The prison sentence doesn’t have the “symbolic heft” of the 19 to 24 years prosecutors requested, said Peter Lattman in The New York Times. But it “continues a trend of ever-stiffer penalties against white-collar criminals.” And Wall Street seems to have taken notice of the tough punishment and the government’s use of “hardball tactics” like wiretapping to bring down a major hedge fund manager. “These heavy sentences do send a powerful message,” said former federal prosecutor Jonathan B. New.
Publishing: Amazon muscles out book publishers
Amazon has a message for book authors: Ditch your publisher, said David Streitfeld in The New York Times. The e-commerce giant is “aggressively wooing” top writers to bypass traditional publishing houses and publish their work directly with Amazon. “The only really necessary people in the publishing process now are the writer and reader,” says Amazon executive Russell Grandinetti. In a “striking acceleration” of the company’s ambitions, it will release more than 120 original books this fall, direct from authors. “Publishers are terrified,” said Dennis Loy Johnson of independent publisher Melville House.
Free trade: Congress okays trade agreements
Congress has approved the “most significant expansion of trade relations in nearly two decades,” said Zachary A. Goldfarb and Lori Montgomery in The Washington Post. Lawmakers last week passed long-stalled free trade agreements with South Korea, Panama, and Colombia, despite U.S. labor unions’ protests that the pacts would cost jobs. The Latin American deals will likely have “limited economic impact,” but advocates say the agreement with South Korea could create up to 280,000 U.S. jobs by making it easier for U.S. automakers and farmers to sell products in the world’s 15th biggest economy.
Telecom: The end of cell-phone “bill shock”
The days of sticker shock from your cell-phone bill “could be coming to an end,” said Jim Puzzanghera in the Los Angeles Times.
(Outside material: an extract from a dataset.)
DFT results

amorphous Si3N4 with 4.3 NH2 and 4.3 NH per nm², tris(acetylacetonato)ruthenium adsorbed, 2.33 nm² cell | r2SCAN+rVV10 (remark: one patch of a glass that a learned potential made; the slab has a lower form) | d_min(O_molecule–H_surface) 2.14 Å | total Bader charge of the adsorbed molecule -0.03 e
amorphous SiO2 surface bearing 4.1 OH groups per nm², hexafluoroacetylacetone (enol) adsorbed, 1.45 nm² cell | r2SCAN+rVV10 (remark: one patch of a glass that a learned potential made; the slab has a lower form) | d_min(O_molecule–H_surface) 1.84 Å | total Bader charge of the adsorbed molecule 0.00 e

Verizon, AT&T, Sprint, and T-Mobile have agreed to alert customers when they approach monthly usage limits so they can avoid hefty and unexpected phone charges. Customers will also be notified when they exceed their plan’s allowances or are about to incur expensive international roaming fees. The alerts, which the telecom industry proposed under the threat of new government regulations, should begin within 18 months.
Unemployment: Veterans hit harder than civilians
Many veterans are making the painful discovery that their military training “means little to civilian employers,” said Michael A. Fletcher in The Washington Post. The jobless rate among veterans is 11.7 percent, higher than the overall rate of 9.1 percent. The White House wants to give firms tax credits of up to $9,600 a year for each vet they hire, but such incentives don’t solve the problem “that employers often have only the vaguest notion of what people learn in the military.”